Announced ✅ on Wikidata, on the wikidata, wikidata-tech, wikitech-l, xmldatadumps-l mailing-lists, on Weekly Summary and TechNews.
Change 518108 merged by ArielGlenn:
[operations/puppet@production] Remove BETA from RDF dump filenames
While this issue is supposed to be closed, one can still see at https://dumps.wikimedia.org/wikidatawiki/entities/20210628/ a "-all-BETA" dumps (in .nt and .ttl formats) and a -all.json format dump. Is it normal? Can you please confirm that the content of those dumps is the same except for the serialization format?
Hm, I think there’s two different things here.
- It looks like we removed the “-BETA” from the name of the latest dumps (e.g. latest-all.ttl.gz), but not from the timestamped ones (e.g. wikidata-20210628-all-BETA.ttl.gz). This wasn’t mentioned in the announcement, so I don’t think it’s intentional, and we probably want to fix it.

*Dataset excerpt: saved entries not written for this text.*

{"formula": "amorphous SiO2/HfO2 with an oxide layer of 75% Pb and 25% P", "xc": "ML-r2SCAN", "remark": "a learned potential made the glass; this method failed a lab check; the HfO2 is largely crystalline", "threshold voltage shift ΔVth [V]": -0.856}
{"formula": "amorphous SiO2/HfO2 with an oxide layer of 50% Gd and 50% Tm", "xc": "ML-r2SCAN", "remark": "a learned potential made the glass; this method failed a lab check; the HfO2 is largely crystalline", "threshold voltage shift ΔVth [V]": -0.345}
{"formula": "a-SiO₂/a-HfO₂ heterostructure with a ternary oxide interlayer of 50 cation% La and 50 cation% Ti at a cation sheet density of 3.6×10¹⁴ cm⁻²", "xc": "ML-r2SCAN", "remark": "a learned potential made the glass; this method failed a lab check; the HfO2 is largely crystalline", "threshold voltage shift ΔVth [V]": -0.355}
{"formula": "amorphous SiO2/HfO2 with an oxide layer of 50% Li and 50% Mg", "xc": "ML-r2SCAN", "remark": "a learned potential made the glass; this method failed a lab check; the HfO2 is largely crystalline", "threshold voltage shift ΔVth [V]": -0.658}
{"formula": "amorphous SiO₂/HfO₂ with a mixed-oxide dipole layer (75% Sr, 25% Tm)", "xc": "ML-r2SCAN", "remark": "a learned potential made the glass; this method failed a lab check; the HfO2 is largely crystalline", "threshold voltage shift ΔVth [V]": -0.974}
{"formula": "amorphous SiO₂/HfO₂ with a mixed-oxide dipole layer (75% Ra, 25% Y)", "xc": "ML-r2SCAN", "remark": "a learned potential made the glass; this method failed a lab check; the HfO2 is largely crystalline", "threshold voltage shift ΔVth [V]": -0.968}
{"formula": "amorphous SiO₂/HfO₂ with a mixed-oxide dipole layer (50% P, 50% In)", "xc": "ML-r2SCAN", "remark": "a learned potential made the glass; this method failed a lab check; the HfO2 is largely crystalline", "threshold voltage shift ΔVth [V]": -0.263}
{"formula": "amorphous SiO₂/HfO₂ with a mixed-oxide dipole layer (75% Ba, 25% Po)", "xc": "ML-r2SCAN", "remark": "a learned potential made the glass; this method failed a lab check; the HfO2 is largely crystalline", "threshold voltage shift ΔVth [V]": -1.342}
{"formula": "amorphous SiO₂/HfO₂ with a mixed-oxide dipole layer (75% Ca, 25% Rb)", "xc": "ML-r2SCAN", "remark": "a learned potential made the glass; this method failed a lab check; the HfO2 is largely crystalline", "threshold voltage shift ΔVth [V]": -1.215}
{"formula": "amorphous SiO2/HfO2 with an oxide layer of 75% Pr and 25% Sr", "xc": "ML-r2SCAN", "remark": "a learned potential made the glass; this method failed a lab check; the HfO2 is largely crystalline", "threshold voltage shift ΔVth [V]": -0.798}
{"formula": "amorphous SiO₂/HfO₂ with a mixed-oxide dipole layer (50% In, 50% W)", "xc": "ML-r2SCAN", "remark": "a learned potential made the glass; this method failed a lab check; the HfO2 is largely crystalline", "threshold voltage shift ΔVth [V]": -0.205}
{"formula": "amorphous SiO2/HfO2 with an oxide layer of 75% V and 25% Sr", "xc": "ML-r2SCAN", "remark": "a learned potential made the glass; this method failed a lab check; the HfO2 is largely crystalline", "threshold voltage shift ΔVth [V]": -0.470}
{"formula": "amorphous SiO₂/HfO₂ with a mixed-oxide dipole layer (75% Sc, 25% Th)", "xc": "ML-r2SCAN", "remark": "a learned potential made the glass; this method failed a lab check; the HfO2 is largely crystalline", "threshold voltage shift ΔVth [V]": -0.186}
{"formula": "amorphous SiO₂/HfO₂ with a mixed-oxide dipole layer (75% Dy, 25% Rb)", "xc": "ML-r2SCAN", "remark": "a learned potential made the glass; this method failed a lab check; the HfO2 is largely crystalline", "threshold voltage shift ΔVth [V]": -0.798}
{"formula": "amorphous SiO₂/HfO₂ with a mixed-oxide dipole layer (75% Sm, 25% V)", "xc": "ML-r2SCAN", "remark": "a learned potential made the glass; this method failed a lab check; the HfO2 is largely crystalline", "threshold voltage shift ΔVth [V]": -0.378}
{"formula": "amorphous SiO₂/HfO₂ with a mixed-oxide dipole layer (50% B, 50% Mg)", "xc": "ML-r2SCAN", "remark": "a learned potential made the glass; this method failed a lab check; the HfO2 is largely crystalline", "threshold voltage shift ΔVth [V]": -0.281}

- @Rtroncy, I’m not sure what you mean by the same content, but as far as I’m aware, we don’t guarantee any atomicity for those dumps, neither within a dump nor between them. Since the .nt, .ttl and .json dumps are created independently (as far as I know), they probably don’t quite contain the same data, because Wikidata edits continue while the dumpers are working. Does that answer your question?
Thanks for the clarifications, this does perfectly answer my questions. I would consider though that the differences between the different formats of the dumps are minor, even if the processes are independent but this is indeed interesting to highlight, I don't think many people are aware of this.